Last week young fashion designer Fred Farrow was awarded the Frans Molenaar Couture Award 2010 during Amsterdam International Fashion Week (AIFW) at the end of a catwalk show during which all the collections by the finalists – comprising Denise Esser, Ratna Ho, Tishya Oedit, Marie Burlot and Piotrek Panszczyk – were showcased.
The jury that awarded Farrow’s prize included photographer Loes Geerdink, stylist Ruud van der Peijl and fashion journalist Milou van Rossum.
Farrow’s collection was interestingly characterised by a mish-mesh of fabrics, tied, knotted and mixed together to create strange hybrid-like formations.
Farrow’s starting point was apparently rather classic since he moved from a Chanel-clad girl who goes back home in a dishevelled attire after partying up a bit too much and mixing her clothes with the bartender’s shirt.
Funnily enough Farrow’s party-goer had something rather arty about her, apart from the streaks of paint that seemed to be splashed on her face, tights and on the fabrics that formed her dress.
In fact, it was almost possible to detect in one or two designs a sort of connection with French artist César Baldaccini, better known simply as César.
Interestingly enough, Farrow's palette with its predominant orange and white nuances even recalled the rusty shades of César Baldaccini's L'Homme de Figanieres (1964).
In the early 60s, French art critic Pierre Restany used for the first time the definition “Les Nouveaux Réalistes”.
Linked to a “new sensitivity for things happening by chance”, the movement was based on the spontaneous creation of works made with different materials, even pieces collected from waste processing plants and mixed together to create three-dimensional sculptures.
César first started welding together pieces of scrap metal in 1952 and, in the mid-60s, his “expansions” - that is sculptures made out of poured polyurethane - inspired to Pierre Cardin some interesting sculpted draped motifs for his dresses.
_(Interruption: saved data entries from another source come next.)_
Relaxed structures: Sr3Hf on amorphous Al2O3

The learned potential PET-MAD made the oxide and the electrode by melting and quenching. DFT then relaxed the atoms toward forces of 0.1 eV/Å.

A periodic stack of oxide and electrode (Al58Hf6O87Sr19), relaxed in r2SCAN:
170
Lattice="10.5 0 0 0 10.5 0 0 0 26.2959" pbc="T T T"
Al 0.478 0.877 0.221
O 6.507 3.573 0.197
O 2.956 8.19 0.179
O 3.792 4.403 0.293
O 9.31 4.666 0.251
O 4.304 1.435 0.444
Al 6.07 1.879 0.507
O 6.507 6.045 0.459
Al 3.234 6.27 0.491
Al 3.704 10.036 0.475
Al 3.164 2.774 0.701
O 1.814 10.225 0.763
O 1.428 6.389 0.855
Al 7.636 4.805 1.065
Al 1.444 8.369 1.131
Al 5.949 7.644 1.163
Al 10.387 5.628 1.327
O 10.08 8.256 1.305
O 5.269 9.493 1.372
O 10.288 1.499 1.728
O 4.395 6.814 1.816
O 8.846 6.217 2.113
O 6.433 1.476 2.2
O 2.523 2.788 2.384
O 8.364 9.925 2.528
Al 0.728 2.735 2.601
O 0.471 4.492 2.571
Al 8.719 8.113 2.62
Al 6.543 10.171 2.606
O 7.539 4.188 2.734
O 6.851 7.912 2.669
O 2.18 8.242 2.821
Al 9.482 0.693 3.237
Al 3.502 7.031 3.307
Al 6.81 2.762 3.522
O 2.856 5.404 3.588
Al 3.26 3.675 3.784
Al 8.293 5.565 3.767
O 0.22 1.887 4.04
O 8.15 1.624 4.078
O 4.876 2.95 4.069
Al 1.045 5.26 4.194
O 8.855 7.426 4.259
Al 1.353 8.742 4.284
O 6.149 9.756 4.294
O 10.408 9.802 4.264
Al 6.271 7.847 4.447
O 6.71 6.063 4.638
O 9.788 5.04 4.739
O 4.441 7.658 4.697
O 1.192 7 4.888
O 1.784 3.717 5.021
O 7.283 3.588 5.302
O 2.44 9.477 5.49
Al 0.656 2.401 5.623
Al 8.013 2.022 5.833
Al 4.878 2.499 5.829
Al 8.62 7.433 5.996
Al 10.008 10.048 6.015
Al 6.525 10.1 6.014
Al 6.521 5.009 6.113
O 7.149 8.348 6.114
O 6.244 1.403 6.24
Al 3.778 8.477 6.211
O 8.441 0.276 6.364
O 3.413 1.704 6.391
O 0.688 0.826 6.513
O 9.636 2.945 6.501
O 5.015 4.12 6.542
Al 9.581 4.737 6.477
O 10.1 8.331 6.622
Al 1.031 7.151 6.676
O 8.212 5.839 6.789
Al 2.403 0.299 6.904
O 5.065 9.454 6.976
O 2.713 7.386 7.202
O 0.424 5.603 7.29
Sr 3.298 5.015 7.864
Sr 4.766 1.104 8.707
Sr 6.564 8.158 8.843
Sr 9.702 1.396 8.919
Sr 2.626 8.593 9.665
Sr 10.047 5.84 9.8
Sr 6.654 3.908 10.977
Hf 9.658 9.506 11.475
Hf 7.139 0.468 11.626
Hf 1.589 0.727 11.613
Sr 2.666 4.085 11.927
Hf 4.315 0.453 12.174
Hf 9.558 1.827 12.308
Sr 6.072 7.758 12.895
Sr 1.958 8.241 13.431
Sr 9.586 5.335 13.837
Sr 6.241 2.405 14.589
Sr 1.935 1.839 14.893
Sr 8.819 9.861 14.891
Sr 4.235 9.609 16.663
Sr 2.509 5.493 16.971
Sr 6.941 6.342 17.016
Sr 9.335 3.063 17.21
Hf 5.54 3.102 18.146
O 0.428 2.221 18.806
Sr 7.147 10.405 18.864
O 4.131 8.816 19.095
O 7.096 7.468 19.226
Al 3.278 3.714 19.52
O 9.334 10.033 19.533
Al 0.147 0.669 19.574
O 5.889 1.926 19.612
O 1.763 4.76 19.568
O 1.215 9.748 19.726
Al 5.505 7.953 19.859
O 10.034 7.021 20.053
Al 2.713 9.008 20.125
Al 5.849 4.969 20.217
Al 0.809 3.096 20.341
Al 8.227 6.898 20.511
Al 10.101 8.797 20.558
Al 0.939 6.026 20.678
O 4.961 6.514 20.697
O 2.527 2.58 20.831
O 2.303 7.362 20.755
O 10.364 1.641 21.145
O 5.937 9.173 21.051
O 7.508 0.654 21.161
O 0.004 4.398 21.217
O 7.421 5.545 21.338
Al 6.232 2.009 21.365
O 8.505 8.345 21.505
O 5.514 3.773 21.677
O 3.088 10.028 21.66
Al 3.643 6.811 21.831
Al 8.84 1.487 21.984
Al 7.515 9.64 22.137
O 4.934 1.064 22.216
Al 3.234 1.619 22.167
O 0.324 9.124 22.191
O 7.68 2.78 22.305
Al 4.884 9.68 22.392
O 0.526 6.418 22.536
O 3.221 5.362 22.575
Al 7.237 4.444 22.767
Al 1.736 9.899 22.845
Al 10.352 4.869 22.866
Al 4.412 4.239 23.02
O 4.181 8.072 22.958
O 8.726 0.28 23.279
O 1.822 1.082 23.299
Al 0.327 7.853 23.501
O 6.384 9.54 23.481
O 3.432 2.883 23.55
O 8.791 4.667 23.715
O 5.857 4.651 24.014
O 0.664 3.902 24.117
O 1.895 8.602 24.055
Al 1.848 2.592 24.28
Al 3.556 8.071 24.685
O 9.738 7.619 24.783
Al 8.618 0.784 24.942
Al 9.601 3.812 25.063
O 4.446 9.633 25.146
Al 6.23 9.681 25.217
O 9.613 2.125 25.337
O 4.25 6.486 25.304
O 6.944 0.793 25.636
Al 5.411 5.01 25.74
O 9.714 10.226 25.847
O 1.743 2.223 26.015
Al 9.118 8.567 26.055
O 7.281 8.569 26.183

A periodic stack of oxide and electrode (Al58Hf6O87Sr19), relaxed in r2SCAN:
170
Lattice="10.5 0 0 0 10.5 0 0 0 26.2438" pbc="T T T"
O 4.018 5.202 0.037
O 10.252 7.25 0.044
Al 5.848 8.484 0.126
O 6.901 4.076 0.237
Al 5.217 3.951 0.404
O 0.519 1.461 0.64
O 7.561 8.11 0.576
Al 0.698 3.232 0.672
Al 5.584 1.101 0.84
Al 2.441 5.207 0.889
O 4.513 8.018 1.139
O 0.515 9.408 1.124
O 7.272 1.553 1.427
Al 7.927 3.278 1.361
O 9.695 3.756 1.468
O 2.268 3.534 1.577
Al 0.348 7.705 1.797
O 1.656 6.41 1.894
Al 0.678 0.348 2.149
O 4.37 1.238 2.155
O 4.953 3.891 2.218
Al 7.684 7.533 2.229
O 9.244 6.755 2.377
Al 7.862 0.262 2.584
Al 3.533 2.81 2.619
O 6.221 6.656 2.685
Al 9.45 5.021 2.783
Al 4.612 7.56 2.799
O 7.764 4.326 2.867
O 9.594 0.496 2.966
Al 6.104 4.931 3.143
O 2.072 0.528 3.183
O 7.531 9.017 3.177
Al 3.774 0.183 3.497
O 3.701 6.253 3.56
Al 1.825 6.377 3.742
O 0.84 7.972 3.665
O 0.33 5.155 3.871
O 4.322 8.994 3.919
O 7.397 1.014 4.087
O 2.942 3.077 4.268
Al 9.095 0.835 4.759
O 4.698 1.085 4.753
O 5.81 4.969 4.846
Al 7.603 8.703 5.016
O 10.35 2.009 5.104
Al 1.452 2.701 5.256
Al 0.185 8.498 5.267
O 9.175 9.528 5.288
Al 4.034 5.666 5.4
O 2.2 6.011 5.459
Al 6.432 1.036 5.617
O 7.488 7.09 5.583
Al 4.041 2.46 5.741
O 8.867 4.55 5.747
Al 0.081 5.392 5.653
Al 4.685 8.893 5.757
Al 7.272 5.371 5.877
O 6.333 9.66 5.851
O 10.432 7.042 6.215
O 8.203 1.417 6.31
O 4.548 7.193 6.259
O 2.485 1.743 6.374
O 0.773 3.927 6.367
O 1.092 9.519 6.376
O 4 4.157 6.509
Al 9.445 2.941 6.569
O 5.525 2.133 6.803
O 3.731 9.733 6.955
Al 2.194 0.14 7.226
O 6.662 4.895 7.469
Sr 2.212 7.46 7.486
Al 5.252 3.804 7.855
Sr 9.455 10.328 7.882
Sr 6.204 7.061 8.443
Sr 1.827 3.383 8.502
Sr 4.9 0.62 8.911
Sr 7.99 3.526 9.578
Sr 1.414 0.486 11.034
Hf 4.72 3.886 10.956
Sr 10.247 6.657 11.126
Sr 3.655 7.211 11.721
Sr 7.761 10.145 11.833
Hf 2.023 3.952 12.021
Hf 9.936 3.087 12.599
Sr 4.528 1.123 13.31
Sr 7.126 5.75 13.536
Hf 0.61 5.216 14.211
Hf 3.636 4.434 14.306
Hf 1.514 2.479 14.507
Sr 0.158 9.385 14.592
Sr 8.186 2.346 15.495
Sr 3.717 7.901 15.54
Sr 4.092 1.535 17.167
Sr 7.415 8.956 17.605
Sr 0.36 4.626 17.741
Sr 5.243 5.424 18.341
O 4.098 7.615 19.142
O 1.268 7.834 19.131
O 5.614 10.272 19.062
O 9.245 3.219 19.159
O 2.402 5.109 19.21
O 6.295 2.817 19.33
Al 2.578 6.819 19.585
Al 8.963 6.734 19.687
O 2.783 10.248 19.657
Al 6.513 1.077 19.846
O 1.242 2.427 19.763
Al 7.765 3.809 19.808
Al 4.343 9.253 19.788
O 0 0.093 19.916
O 7.468 5.591 19.898
O 8.408 8.463 19.874
Al 1.227 9.334 19.926
O 8.206 0.869 20.13
Al 9.988 1.896 20.083
O 3.642 2.57 20.26
Al 2.296 3.788 20.318
Al 2.433 1.263 20.489
Al 8.989 9.882 20.668
O 5.112 4.872 20.757
Al 5.235 3.136 20.938
O 9.805 6.457 21.325
O 5.731 1.368 21.393
O 2.482 6.789 21.396
O 4.364 9.042 21.527
O 7.379 3.606 21.571
Al 6.604 5.564 21.586
O 0.932 8.885 21.659
O 10.015 2.374 21.851
Al 0.806 7.136 21.961
O 1.795 0.907 22.09
O 2.008 3.814 22.066
O 5.627 6.96 22.265
Al 3.894 7.25 22.362
O 9.246 10.055 22.428
Al 8.605 2.994 22.755
O 4.911 3.298 22.847
Al 0.543 10.216 22.861
Al 1.087 2.37 22.961
Al 9.066 5.961 23.038
Al 5.851 1.833 23.084
Al 4.935 9.635 23.074
Al 3.348 4.045 23.244
O 6.677 9.304 23.41
O 7.566 1.627 23.543
O 0.41 6.473 23.543
Al 6.805 7.374 23.547
O 9.242 4.312 23.638
O 3.637 5.761 23.587
O 4.655 0.728 23.766
O 3.744 8.47 23.829
Al 8.12 10.392 23.764
O 0.271 1.189 24.078
O 2.549 2.744 24.229
O 8.461 7.354 24.191
O 0.891 9.262 24.361
Al 3.519 1.442 24.973
O 5.699 7.267 25.036
Al 2.474 8.937 25.018
Al 4.054 6.573 25.115
Al 0.812 6.355 25.215
O 9.034 9.964 25.26
Al 0.359 0.138 25.575
O 2.622 0.088 25.611
O 2.401 7.205 25.565
Al 8.925 8.21 25.653
O 4.73 2.326 26.026
O 1.143 4.755 25.956
O 5.772 10.182 26.169

A periodic stack of oxide and electrode (Al58Hf6O87Sr19), relaxed in r2SCAN:
170
Lattice="10.5 0 0 0 10.5 0 0 0 26.3177" pbc="T T T"
O 4.24 3.067 0.072
O 7.629 9.938 0.062
Al 3.387 1.506 0.2
Al 9.052 5.625 0.443
O 5.323 7.768 0.404
Al 1.928 5.886 0.542
O 4.629 0.099 0.554
O 8.491 3.877 0.64
Al 5.81 3.469 0.729
Al 3.857 8.874 0.722
O 0.915 9.904 0.767
Al 9.514 9.862 0.752
Al 6.35 0.24 0.928
O 6.745 1.979 0.928
O 9.53 1.099 1.012
O 0.222 5.476 0.96
O 7.882 6.653 1.079
O 2.444 7.439 1.217
Al 0.906 1.161 1.456
Al 6.255 6.666 1.542
Al 8.493 2.369 1.651
O 5.428 5.026 1.666
O 2.761 1.576 2.023
O 2.36 4.844 2.031
O 9.212 8.972 2.227
O 0.215 2.746 2.418
Al 0.641 4.463 2.434
O 3.67 9.199 2.501
O 6.514 9.943 2.575
Al 3.96 5.037 2.746
Al 2.649 7.817 2.927
O 7.838 2.354 3.236
O 6.518 7.352 3.198
Al 7.728 8.684 3.169
O 0.495 0.325 3.332
O 3.933 6.667 3.423
Al 3.432 2.232 3.531
Al 4.938 9.943 3.466
Al 10.339 9.201 3.601
O 4.873 1.174 3.893
O 4.224 3.809 3.938
O 10.406 4.992 3.868
Al 0.422 1.935 4.03
O 1.256 8.137 3.995
Al 6.626 1.771 4.29
O 1.986 2.667 4.526
Al 5.273 7.212 4.494
O 8.857 8.639 4.57
O 4.952 8.888 4.861
O 7.235 0.429 5.263
O 9.876 1.863 5.397
Al 10.016 5.13 5.513
O 2.205 5.916 5.495
O 6.308 2.955 5.554
O 5.542 5.915 5.63
Al 2.216 4.167 5.661
Al 1.335 7.399 5.71
Al 5.075 4.185 5.953
Al 8.743 0.667 6.07
O 10.17 6.826 6.125
O 8.647 4.543 6.382
Al 8.807 8.123 6.413
O 0.646 4.02 6.513
O 3.562 3.686 6.645
O 9.639 9.777 6.681
Al 7.458 3.401 6.846
O 1.709 8.618 6.926
Sr 5.572 10.111 6.877
Al 10.253 2.541 7.097
Al 6.467 6.353 7.236
O 8.407 1.946 7.364
O 6.157 4.412 7.545
O 0.795 1.187 7.593
Al 0.642 9.876 7.785
Sr 9.769 5.603 8.575
Sr 2.507 2.553 8.677
Sr 3.091 7.625 8.798
Hf 7.327 8.217 9.009
O 6.883 10.105 9.009
Sr 8.823 1.12 9.812
Sr 5.966 4.812 9.976
Sr 5.179 0.011 10.783
Sr 10.482 8.288 11.186
Hf 0.424 3.534 11.799
Hf 1.617 0.861 11.891
Hf 3.414 2.951 12.059
Sr 6.99 7.532 12.857
Sr 2.913 6.139 13.272
Sr 6.721 3.017 13.44
Hf 9.848 1.357 13.508
Hf 1.726 2.598 14.236
Sr 3.825 10.339 14.605
Sr 10.352 8.976 14.949
Sr 9.784 4.759 15.233
Sr 4.253 3.71 16.549
Sr 6.79 6.705 16.902
Sr 7.602 0.601 17.059
Sr 2.016 6.893 17.585
Sr 0.97 1.383 17.674
O 9.124 6.058 17.938
Al 9.309 7.887 18.147
O 10.062 3.023 18.742
O 0.401 8.336 18.834
O 4.096 4.109 19.024
Al 9.832 4.798 18.974
Al 4.635 5.825 19.172
O 0.923 5.437 19.333
O 8.421 0.875 19.546
O 2.416 1.46 19.63
O 8.167 8.282 19.596
Al 3.243 2.986 20.018
O 6.251 6.106 19.966
Al 9.001 2.484 20.052
O 8.519 4.259 20.172
O 3.428 6.516 20.427
Al 0.907 8.63 20.449
Al 8.568 9.848 20.405
O 2.574 9.288 20.535
Al 3.291 0.474 20.814
Al 1.88 5.676 20.762
Al 6.914 7.692 20.845
Al 7.175 5.004 21.044
O 4.291 2.055 21.108
O 2.262 3.942 21.156
O 5.33 8.373 21.315
O 10.2 9.701 21.252
O 1.053 7.157 21.441
Al 3.615 8.046 21.392
O 7.41 9.467 21.665
O 9.256 2.203 21.841
O 6.485 3.792 22.024
O 7.625 6.456 22.002
O 4.056 10.378 22.3
Al 5.312 2.614 22.427
Al 5.823 9.872 22.418
O 6.365 1.189 22.852
Al 2.464 3.836 22.899
O 10.001 5.168 22.876
Al 9.976 3.413 23.019
O 2.18 5.572 23.042
Al 10.115 9.535 23.026
Al 8.093 1.46 23.073
Al 0.628 6.586 23.132
O 3.145 8.089 23.102
O 9.766 7.8 23.239
O 1.126 2.757 23.489
O 4.091 3.506 23.516
Al 8.506 6.547 23.531
O 8.726 10.417 23.729
Al 3.624 9.722 23.976
O 0.969 10.142 24.043
O 5.401 9.246 24.114
O 8.674 2.787 24.155
Al 2.991 6.697 24.268
O 4.781 6.273 24.382
Al 1.567 1.306 24.532
O 7.407 7.683 24.464
O 3.274 0.886 24.676
O 1.265 7.157 24.826
Al 5.708 7.668 24.904
Al 8.208 9.164 24.94
Al 4.461 4.466 25.025
O 8.696 5.486 25.001
Al 7.933 3.92 25.241
O 6.227 4.155 25.433
O 2.997 8.888 25.493
O 2.936 5.302 25.571
Al 1.114 8.876 25.567
O 9.765 8.789 25.665
O 1.549 1.832 26.198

The 60s also brought César a new inspiration: after seeing a hydraulic crushing machine in operation, he decided to experiment with it in his sculptures and started mixing and crushing differently coloured parts of vehicles all together, becoming famous for his "Compressions", sculptures made using various compressed parts of wrecked cars mixed together in cube-shaped formations.
While it is not unusual to see nowadays pieces based on a sort of "Nouveau Réalisme" (think about all the recycled accessories - from bags to jewels - that find inspiration from urban life and incorporate discarded elements maybe picked up from waste plants), César’s sculptures made out of assembled scraps of iron could maybe lead to the creation of fashion designs characterised by interesting surrealist shapes.
The compression technique could indeed be used to incorporate in the same design different fabrics and materials, by stitching, welding or moulding them together in innovative ways. Fashion design students, the challenge is yours: while not trying your hand at working on a collection inspired by "Nouveau Réalisme"?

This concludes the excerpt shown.